Exponential Functions: Introduction to Wealth and Debt Management

Camay Hunter, Math, West Charlotte HS

Curriculum Unit (pdf)

Synopsis

Exponential Functions – this unit will focus on enabling students to thoroughly examine their money management practices and skills as part of a greater social issue and use the tools of mathematics to help in the decision-making process. We will focus on solutions-based approach to tackling and managing household debt. More specifically, Students will examine how saving small amounts can create greater gains overtime while simultaneously engaging in deep mathematical thinking and discourse about how interest rates on debt such as cars, student loans and credit cards can grow exponentially, and limit challenge their ability to amass wealth and hence affect their financial well-being.
The unit will begin with an introduction to and a comparison of the effect of simple and compound interest on money invested. Students will explore the behavior of these two methods of calculating interest with the aim of helping them make connections and distinctions between how they affect future value of money.
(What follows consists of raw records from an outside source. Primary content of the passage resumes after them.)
DFT results

Task: estimate the r2SCAN with independent particles and HSE06's gap result for LiMg11HgAu5Al6O24 in P2/m.
Answer: variation of the optical absorption onset with polarisation 2.19 eV, independent-particle electronic dielectric constant 4.98, theoretical maximum solar cell efficiency for a film 500 nm thick 10.3 % and α at λ = 589 nm 0.00 per μm

Task: estimate the r2SCAN+U with independent particles and HSE06's gap result for TiVO3 in R-3, rhombohedral (gap: HSE06, wavelength: 589, thickness: 30).
Answer: variation of the optical absorption onset with polarisation 0.00 eV, α at λ = 589 nm 51.13 per μm, theoretical maximum solar cell efficiency for a film 30 nm thick 17.0 % and independent-particle electronic dielectric constant 7.81

Task: estimate the r2SCAN with independent particles and HSE06's gap result for KCu2ScB2S6 in P-3 (gap: HSE06, wavelength: 589, thickness: 500).
Answer: variation of the optical absorption onset with polarisation 0.10 eV, α at λ = 589 nm 0.00 per μm, theoretical maximum solar cell efficiency for a film 500 nm thick 5.8 %, independent-particle electronic dielectric constant 5.08 and V-number 7.4

Task: estimate the r2SCAN+rVV10 with independent particles and HSE06's gap result for HgMoAsPSe2 in P3m1, trigonal (gap: HSE06, wavelength: 954, thickness: 500).
Answer: variation of the optical absorption onset with polarisation 0.29 eV, α at λ = 954 nm 1.89 per μm, theoretical maximum solar cell efficiency for a film 500 nm thick 31.2 % and independent-particle electronic dielectric constant 15.00

Task: estimate the r2SCAN+rVV10 with independent particles and HSE06's gap result for AgInS2 in R-3m, rhombohedral.
Answer: variation of the optical absorption onset with polarisation 0.56 eV, independent-particle electronic dielectric constant 6.20, theoretical maximum solar cell efficiency for a film 500 nm thick 7.3 % and α at λ = 589 nm 0.00 per μm

Task: estimate the r2SCAN with independent particles and HSE06's gap result for RbSc2TaO6 in R-3 (gap: HSE06, wavelength: 589, thickness: 500).
Answer: variation of the optical absorption onset with polarisation 0.02 eV, α at λ = 589 nm 0.00 per μm, theoretical maximum solar cell efficiency for a film 500 nm thick 0.0 %, independent-particle electronic dielectric constant 3.14 and V-number 38.9

Task: estimate the r2SCAN with independent particles and r2SCANh's gap result for TiZnSb2 in I-42d (gap: own, wavelength: 589, thickness: 500).
Answer: variation of the optical absorption onset with polarisation 0.00 eV, α at λ = 589 nm 57.82 per μm, theoretical maximum solar cell efficiency for a film 500 nm thick 21.9 % and independent-particle electronic dielectric constant 15.77

Q: What does r2SCAN+rVV10 with independent particles and HSE06's gap give for TiP2O7 in Pc (gap: HSE06, wavelength: 589, thickness: 500)?
A: The variation of the optical absorption onset with polarisation is 0.19 eV, the α at λ = 589 nm is 0.00 per μm, the theoretical maximum solar cell efficiency for a film 500 nm thick is 0.0 %, the independent-particle electronic dielectric constant is 2.85 and the V-number is 38.6.

Task: estimate the r2SCAN with independent particles and HSE06's gap result for KUS3 in Cmcm, orthorhombic.
Answer: variation of the optical absorption onset with polarisation 0.40 eV, independent-particle electronic dielectric constant 6.11, theoretical maximum solar cell efficiency for a film 30 nm thick 8.6 % and α at λ = 589 nm 0.55 per μm

Task: estimate the r2SCAN with independent particles and HSE06's gap result for Ca2AgO3 in P-1, triclinic.
Answer: variation of the optical absorption onset with polarisation 1.36 eV, independent-particle electronic dielectric constant 8.51, theoretical maximum solar cell efficiency for a film 30 nm thick 22.6 % and α at λ = 589 nm 6.91 per μm

Task: estimate the r2SCAN+D4 with independent particles and HSE06's gap result for GeS2 in P42/nmc, tetragonal.
Answer: variation of the optical absorption onset with polarisation 0.50 eV, theoretical maximum solar cell efficiency for a film 500 nm thick 9.3 %, independent-particle electronic dielectric constant 5.72 and α at λ = 589 nm 0.00 per μm

Task: estimate the r2SCAN+rVV10 with independent particles and HSE06's gap result for Ho2Te3 in Fddd.
Answer: variation of the optical absorption onset with polarisation 0.32 eV, independent-particle electronic dielectric constant 8.52, theoretical maximum solar cell efficiency for a film 500 nm thick 10.9 % and α at λ = 589 nm 1.39 per μm

Task: estimate the r2SCAN with independent particles and HSE06's gap result for Ga8Ge2As8H9Cl8F in P3m1.
Answer: variation of the optical absorption onset with polarisation 2.98 eV, independent-particle electronic dielectric constant 5.50, theoretical maximum solar cell efficiency for a film 500 nm thick 26.3 % and α at λ = 589 nm 1.59 per μm

Task: estimate the r2SCAN with independent particles and HSE06's gap result for orthorhombic perovskite CdTiO3 in Pnma, orthorhombic (gap: HSE06, wavelength: 589, thickness: 500).
Answer: variation of the optical absorption onset with polarisation 0.08 eV, α at λ = 589 nm 0.00 per μm, theoretical maximum solar cell efficiency for a film 500 nm thick 0.1 %, independent-particle electronic dielectric constant 5.58 and V-number 16.9

Q: What does r2SCAN with independent particles and HSE06's gap give for LuNbO3 in Amm2?
A: The variation of the optical absorption onset with polarisation is 1.99 eV, the independent-particle electronic dielectric constant is 6.72, the theoretical maximum solar cell efficiency for a film 500 nm thick is 17.1 % and the α at λ = 589 nm is 0.00 per μm.

Q: What does r2SCAN+U with independent particles and r2SCAN+U's gap give for Fe2CrVO6 in R3?
A: The variation of the optical absorption onset with polarisation is 0.38 eV, the independent-particle electronic dielectric constant is 6.92, the α at λ = 589 nm is 2.46 per μm and the theoretical maximum solar cell efficiency for a film 30 nm thick is 9.9 %.

Q: What does r2SCAN with independent particles and G0W0's gap give for CaDy16HfSe8S19 in Cm (gap: G0W0, wavelength: 589, thickness: 500)?
A: The variation of the optical absorption onset with polarisation is 1.13 eV, the α at λ = 589 nm is 0.10 per μm, the theoretical maximum solar cell efficiency for a film 500 nm thick is 8.1 % and the independent-particle electronic dielectric constant is 5.37.

Q: What does r2SCAN+U with independent particles and r2SCAN+U's gap give for Cu3VO4 in I-42m, tetragonal?
A: The variation of the optical absorption onset with polarisation is 0.06 eV, the independent-particle electronic dielectric constant is 10.76, the α at λ = 589 nm is 56.56 per μm and the theoretical maximum solar cell efficiency for a film 50 nm thick is 5.1 %.

Q: What does r2SCAN+U with independent particles and r2SCAN+U's gap give for Sr2CuO3 in Immm, orthorhombic?
A: The variation of the optical absorption onset with polarisation is 1.12 eV, the independent-particle electronic dielectric constant is 5.19 and the α at λ = 589 nm is 21.61 per μm.

Task: estimate the r2SCAN+rVV10 with independent particles and HSE06's gap result for Dy9H11S8 in R-3m, rhombohedral.
Answer: variation of the optical absorption onset with polarisation 0.76 eV, independent-particle electronic dielectric constant 6.66, theoretical maximum solar cell efficiency for a film 500 nm thick 6.5 % and α at λ = 589 nm 0.00 per μm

Students will use tables and graphs to compare the growth of money using simple interest (linear) function and compare it to compound interest (exponential) function.
As they conceptualize the meaning of simple and compound interest, the impact of these two formulae will contribute knowledge that underscores the importance of an education towards social justice and view this as a means to tackle problems that exist in their schools and wider communities. Each lesson will be specifically linked to the management of one form of loan or investment. These scenarios will provide opportunities for students to examine future decisions they make in a more systematic way. They will also build functions to represent the disparities they observe and present these ideas through various media to include but not limited to the production of an advertisement, video or poster to sensitize members of their community to the benefits and drawbacks of simple interest and compound interest over time.